:: TASK BRIEF ::
Using the text on the Lower Mekong Archaeological Project, answer these short questions.
(a) In what year did the project begin?
(b) What does the Khmer name "Angkor Borei" mean?
(c) Which hill lies a short distance south of the town?

:: QUOTED PASSAGE ::
Research Opportunities through the Lower Mekong Archaeological Project
Training and research go hand in hand in the Lower Mekong Archaeological Project, which is co-directed by Dr. Miriam Stark (University of Hawai’i-Manoa, USA) and His Excellency Chuch Phoeurn (Secretary of State, Ministry of Culture and Fine Arts, Kingdom of Cambodia). This international, multi-disciplinary project currently involves American and Cambodian scholars with disciplinary interests in archaeology, geography, art history, historic preservation, and environmental studies. The Lower Mekong Archaeological Project (or LOMAP) was begun in 1996 to study aspects of early state formation in Cambodia's Mekong Delta.
This international collaborative archaeological project brings together scholars from several countries to investigate the early historic period of southern Cambodia. We undertake fieldwork in conjunction with field training for Cambodian students. Work to date has concentrated on archaeological sites in the Angkor Borei region (Takeo province, Cambodia) and at the site of Angkor Borei itself. Interestingly, the Khmer name "Angkor Borei" means "Ancient City"; short distance south of the town lies the hill of Phnom Da, on which the ancient Khmers built religious structures at different points in the past.

:: LISTED ENTRIES ::
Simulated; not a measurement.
{"formula": "Na2Y2UTe6", "space_group": "C2/m", "property": "effective masses", "method": {"name": "r²SCAN+rVV10 without spin–orbit coupling or phonons, as the bare bands' conductivity masses, averaged over each edge's carriers at 300 K", "program": "The DFT code and BoltzTraP2 26.3.1"}, "notes": ["A carrier's mass is the harmonic mean over directions.", "The distance to the next band is the least at one k-point, among the states within 0.1 eV of the edge.", "The masses are averaged over magnetic domains.", "The moments are held in their order, which a real crystal may have lost at 300 K. Another order, even of nearly the same energy, can halve or double a heavy mass.", "Values are capped at 50 mₑ. A heavier mass is only rough, and the interpolation's noise can make it far too light.", "In reality an actinide's 5f bands are much changed by spin–orbit coupling and by correlation, which are left out, so the figures for any edge that is made of them are only a rough guide.", "The remaining notes are on the crystal's structure and ground state.", "A partly filled 5f shell has several states in r²SCAN, and a calculation can end in one that is up to 0.1 eV per atom above the lowest, with another gap and another ranking of the magnetic orders.", "The ground state's moments on uranium are the spins alone, without the orbital moments that spin–orbit coupling brings. The real moments on uranium, and their order, may be quite different, or they may vanish.", "With moments on an open 5f shell, the gap in r²SCAN+rVV10 was typically one to two thirds of HSE06's in our tests, both without spin–orbit coupling, which may narrow them.", "With spin–orbit coupling a gap in r²SCAN+rVV10 is usually too narrow, so it needn't be nearer the real one than the gap without.", "r²SCAN+rVV10 can choose the wrong magnetic order, or give one to a crystal that really has none."], "caution": "Some of these results are doubtful; see the notes after them.", "structure": {"cell": {"a": 7.58, "b": 13.105, "c": 7.863, "beta": 108.71}, "sites": [["Na", "4g", 0, 0.1673, 0], ["Y", "4h", 0, 0.332, 0.5], ["U", "2c", 0, 0, 0.5], ["Te", "4i", 0.2541, 0, 0.2645], ["Te", "8j", 0.2473, 0.1647, 0.738]], "relaxed_in": "r²SCAN+rVV10", "starting_structure": "a calculated one from the Alexandria database"}, "values": {"electron_mass_mₑ": 4.6, "electron_masses_by_direction_mₑ": {"at 2° from a": 2.8, "along b": 3.6, "at 2° from the normal to the ab plane": "over 50"}, "electron_density_of_states_mass_mₑ": 5.5, "effective_density_of_conduction_states_at_300_K_per_cm3": 3.2e+20, "distance_to_the_next_conduction_band_of_its_spin_eV": 0.07, "hole_mass_mₑ": 2.7, "hole_masses_by_direction_mₑ": {"at 10° from [101]": 1.3, "along b": 4.9, "at 13° from [10−1]": 7.3}, "hole_density_of_states_mass_mₑ": 4.1, "effective_density_of_valence_states_at_300_K_per_cm3": 2.1e+20, "distance_to_the_next_valence_band_of_its_spin_eV": 0.0}, "ground_state": {"method": "r²SCAN+rVV10", "program": "dft", "energy_above_hull_meV_per_atom": 45, "magnetic_order": "antiferromagnetic"}, "notes_on_the_results": {"notes": ["Electrons: 2.78 mₑ at 2° from a, 3.61 along b and 53 at 2° from the normal to the ab plane, with a harmonic mean of 4.57. Their density-of-states mass, with all bands and valleys, is 5.45 mₑ. At the edge's own wavevector, the next band of its spin lies 0.12 eV higher. Among the states within 0.1 eV of the edge, that vertical distance falls to about 0.07 eV.", "The gap of these bands, 0.67 eV, is well under HSE06's, 1.66, so their edges may be other states than the real ones, or have other shapes.", "The magnetic cell is twice as large as the crystal's primitive cell. That folds the bands, so the next band can be the same one, brought from another wavevector.", "The remaining notes are on the crystal's structure and ground state.", "The ground state's band edges weren't searched for again with spin–orbit coupling, so its gap with that may be too wide."], "on_the_method": {"known_error": "We have no test on magnets or on bands as narrow as its electrons', whose masses depend strongly on the functional, and whose real carriers often hop as small polarons."}}, "run_times": {"this_property": ["r²SCAN+rVV10 single point with band energies, 6 runs (22 atoms, 64 k-points, spin-polarised): from 87 s (bands at 2 k-points) to 8.5 min (bands at 320 k-points) on 16 vCPUs (Intel Xeon), summing to 28 min.", "BoltzTraP2, band interpolation and Boltzmann transport (22 atoms, 12 bands, 566 irreducible k-points): 5 s on 4 vCPUs (AMD EPYC).", "Together these used 7.5 vCPU-hours."]}}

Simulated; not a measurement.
{"formula": "Pb2HgSnBr8", "space_group": "P2/m", "property": "orbital make-up of the electronic states", "method": {"name": "r²SCAN+rVV10, with Löwdin's projections of the states", "program": "our DFT code", "known_error": "In our tests on 61 crystals, our DFT code and VASP agreed within 0.05 eV on a centre and 1 point on a share nine times in ten, but another choice of orbitals often changes a share by 10 to 60% of itself, and typically moves a centre by 0.1 eV, or by 0.3 for an early metal's d and 0.7 for a metal's p."}, "notes": ["Our DFT code projects the states on free atoms' orbitals, made orthogonal by Löwdin's method, and our own script averages over energy, so counts and shares are approximate.", "A shell's centre is the mean energy of the middle 80% of its filled states, over all its element's atoms, and its marks are the means around their 10% and 90% points. Its count includes its share of the bonds, so a formally empty shell has one too.", "Energies are from the valence-band top, and states are counted down to −17 eV. A shell may have gaps between its marks, so its centre is a mean and needn't be a level. Weight in a distant band can pull a mark far out, and the centre too.", "The shares of the highest filled and the lowest empty state are means over any states that are degenerate with them. Those within 0.3 eV can differ, since a flatter band nearby can outweigh that state.", "These states are calculated without spin–orbit coupling, which would split Br 4p, Hg 5d, Pb 6p and Sn 5p."], "caution": "Some of these results are doubtful; see the notes after them.", "structure": {"cell": {"a": 6.669, "b": 8.703, "c": 7.036, "beta": 90.3}, "sites": [["Pb", "2i", 0, 0.243, 0], ["Hg", "1g", 0.5, 0, 0.5], ["Sn", "1h", 0.5, 0.5, 0.5], ["Br", "2m", 0.2698, 0, 0.8403], ["Br", "2n", 0.2566, 0.5, 0.8487], ["Br", "4o", 0.2554, 0.2366, 0.358]], "relaxed_in": "r²SCAN+rVV10", "starting_structure": "a calculated one from the Alexandria database"}, "values": {"filled_shells": {"Pb 6s": {"electrons_per_atom": 2.0, "centre_eV": -7.05, "lower_mark_eV": -8.4, "upper_mark_eV": -1.2}, "Pb 6p": {"electrons_per_atom": 1.4, "centre_eV": null, "lower_mark_eV": null, "upper_mark_eV": -2.1}, "Hg 5d": {"electrons_per_atom": 10.0, "centre_eV": -6.37, "lower_mark_eV": -6.6, "upper_mark_eV": -5.4}, "Sn 5s": {"electrons_per_atom": 2.0, "centre_eV": -5.04, "lower_mark_eV": -7.5, "upper_mark_eV": -0.3}, "Sn 5p": {"electrons_per_atom": 1.4, "centre_eV": null, "lower_mark_eV": null, "upper_mark_eV": -2.3}, "Br 4p": {"electrons_per_atom": 5.4, "centre_eV": -2.27, "lower_mark_eV": -4.3, "upper_mark_eV": -1.1}}, "shares_within_0.3_eV_of_the_valence_band_top_percent": {"Br 4p": 68, "Sn 5s": 24, "Pb 6s": 5, "Pb 6p": 1, "the rest": 2}, "shares_within_0.3_eV_of_the_conduction_band_bottom_percent": {"Br 4p": 31, "Pb 6p": 15, "Sn 5p": 1, "the rest": 52}, "shares_of_the_highest_filled_state_percent": {"Br 4p": 68, "Sn 5s": 23, "Pb 6s": 7, "Pb 6p": 1, "the rest": 1}, "shares_of_the_lowest_empty_state_percent": {"Br 4p": 31, "Pb 6p": 15, "the rest": 54}}, "ground_state": {"method": "r²SCAN+rVV10", "program": "our DFT code", "energy_above_hull_meV_per_atom": 60, "magnetic_order": "none"}, "notes_on_the_results": {"notes": ["Part of Pb 6p lies far down, among the s bands, which pull its lower mark down to −14.6 eV, and can pull its centre too, which comes out at −4.45 eV, so neither is given as a value.", "Part of Sn 5p lies far down, among the s bands, which pull its lower mark down to −14.6 eV, and can pull its centre too, which comes out at −4.43 eV, so neither is given as a value.", "The rest of the states lies in shells that aren't named, such as most elements' outer s, or in no orbital, as between the atoms. At the conduction-band bottom it is so large that the named shells are a poor description. Most metals' empty p shells aren't projected on, so their neighbours' counts and shares take in part of that weight.", "The remaining notes are on the crystal's structure and ground state.", "The crystal's relaxation began in space group P-1 with 12 atoms in the primitive cell, and ended within 0.03 Å of the higher symmetry of space group P2/m.", "Spin–orbit coupling narrows the gap in r²SCAN+rVV10 little, if at all. In our tests on such compounds of Pb, Bi or Po, that gap was typically 20 to 30% narrower than HSE06's, which may itself be too wide."]}, "run_times": {"this_property": ["Our DFT code, r²SCAN+rVV10 single point with density of states (12 atoms, 48 k-points, 504-point k-mesh for the density of states): 71 s on 16 vCPUs (Intel Xeon)."]}}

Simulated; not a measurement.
{"formula": "RbZn2NpCl8", "space_group": "R-3", "property": "refractive index and optical absorption", "method": {"name": "r²SCAN+rVV10 by independent particles, moved to HSE06's gap, without excitons, local fields, phonons or spin–orbit coupling", "program": "dft", "known_error": "We have no test on magnets, and in our tests on 54 other crystals with direct gaps over 1.2 eV, it missed the refractive index measured below the gap by 3% on average."}, "notes": ["Spin–orbit coupling, which is left out, splits a partly filled f shell, and may change the gap and this spectrum markedly.", "The onsets share the error of HSE06's gap. We have no test on such magnets, and in our tests on four magnetic dioxides of actinides HSE06 missed the measured gap by 0.3 eV on average.", "Coordinates of k are in the reciprocal axes of the conventional cell.", "The remaining notes are on the crystal's structure and ground state.", "A partly filled 5f shell has several states in r²SCAN, and a calculation can end in one that is up to 0.1 eV per atom above the lowest, with another gap and another ranking of the magnetic orders.", "The ground state's moments on neptunium are the spins alone, without the orbital moments that spin–orbit coupling brings. The real moments on neptunium, and their order, may be quite different, or they may vanish.", "r²SCAN puts the filled 5f levels of neptunium too high and the empty ones too low, so the real gap may be much wider than r²SCAN's, as it was by 1.5 to 2 eV in our tests of three dioxides.", "r²SCAN+rVV10 can choose the wrong magnetic order, or give one to a crystal that really has none."], "caution": "Some of these results are doubtful; see the notes after them.", "values": {"refractive_index_at_long_wavelengths": 1.72, "electronic_permittivity": 2.95, "refractive_index_at_589_nm": 1.74, "refractive_index_at_589_nm_by_polarisation": {"across c": 1.73, "along c": 1.76}, "birefringence_at_long_wavelengths": 0.029, "birefringence_at_589_nm": 0.033, "abbe_number": 44, "onset_of_direct_absorption_at_1_per_μm_eV": 4.92, "onset_above_band_gap_eV": 1.04, "onset_of_direct_absorption_at_10_per_μm_eV": 5.1, "direct_absorption_at_589_nm_per_μm": 0, "efficiency_of_an_ideal_solar_cell_0.5_μm_thick_by_direct_absorption_percent": 0.0}, "structure": {"cell": {"a": 6.353, "c": 27.84}, "sites": [["Rb", "3a", 0, 0, 0], ["Zn", "6c", 0, 0, 0.2569], ["Np", "3b", 0, 0, 0.5], ["Cl", "6c", 0, 0, 0.3351], ["Cl", "18f", 0.0104, 0.3536, 0.5587]], "relaxed_in": "r²SCAN+rVV10", "starting_structure": "a calculated one from the Alexandria database"}, "ground_state": {"method": "r²SCAN+rVV10", "program": "dft", "energy_above_hull_meV_per_atom": 55, "magnetic_order": "ferromagnetic", "kind_of_order_is_decided_in_this_method": false}, "notes_on_the_results": {"notes": ["Every transition is moved up by 1.95 eV, which makes the least direct gap 3.89 eV, as in HSE06. That is also its band gap, to within 0.02 eV.", "The transition across r²SCAN+rVV10's least direct gap, at the zone-boundary point k = (0, 0.5, 1), is forbidden or nearly so: its Kane energy 2|p|²/m is under 0.01 eV. No transition at that point up to 3.0 eV higher has a mean Kane energy of 1 eV.", "Direct absorption that is under 1 per μm, but can still matter in a thick piece, begins at the least direct gap of 3.89 eV.", "Some polarisation reaches 1 per μm at 4.16 eV, but from 4.19 to 4.91 eV none does, and only at 4.93 eV do they all. By axis, it is first reached at 4.16 eV across c and 4.91 eV along c. In between, the strongest absorption falls back to 0.00 per μm, at 4.52 eV.", "Up to 11 eV, the mean ε₂, smoothed by 0.1 eV, has peaks of 0.90 at 5.5 eV and 3.1 at 9.6 eV.", "The shift exceeds the gap that it corrects, so the strength of the absorption near the edge is uncertain. Where that absorption is strong, the index is uncertain too, even at long wavelengths. In a magnet one shift for all transitions is crude, and those within an ion's own shell, which colour many such crystals, are missing. With Np, spin–orbit coupling could lower the edge by anything from almost nothing to about 1.2 eV, and no value from this spectrum is corrected for that. If p, d or f levels of Np form a band edge, spin–orbit coupling mixes them, which can brighten a weak or forbidden transition, though not one that parity forbids, and can shrink the spread between polarisations. r²SCAN+rVV10 misplaces the f levels of Np, so the transitions from or to them are unreliable.", "A weaker band lies below the main absorption, and the onset at 1 per μm may be either's.", "The remaining notes are on the crystal's structure and ground state.", "The magnetic order is undecided, since the lowest states are too close to rank with confidence."]}, "run_times": {"this_property": ["HSE06 single point with band energies, 2 runs (12 atoms, 25 k-points, bands at 4 k-points, spin-polarised): 2.5 to 2.9 min each on 16 vCPUs (Intel Xeon).", "PBEsol+U single point, 2 runs (12 atoms, 16 k-points, spin-polarised): 7 to 75 s each on 4 vCPUs (Intel Xeon).", "PBEsol+U search for the lowest filling of the orbitals (12 atoms, 16 k-points, spin-polarised, light settings): 31 s on 4 vCPUs (Intel Xeon).", "r²SCAN+rVV10 single point with independent-particle optics, 2 runs (12 atoms, 196 k-points, spin-polarised): 1.8 min (1 k-point for the optics, 34 empty bands) and 9.1 min (71 empty bands, k·p interpolation between the k-points) on 16 vCPUs (Intel Xeon).", "Together these used 4.5 vCPU-hours."]}}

:: TASK OUTPUT ::
(a) 1996
(b) "Ancient City"
(c) Phnom Da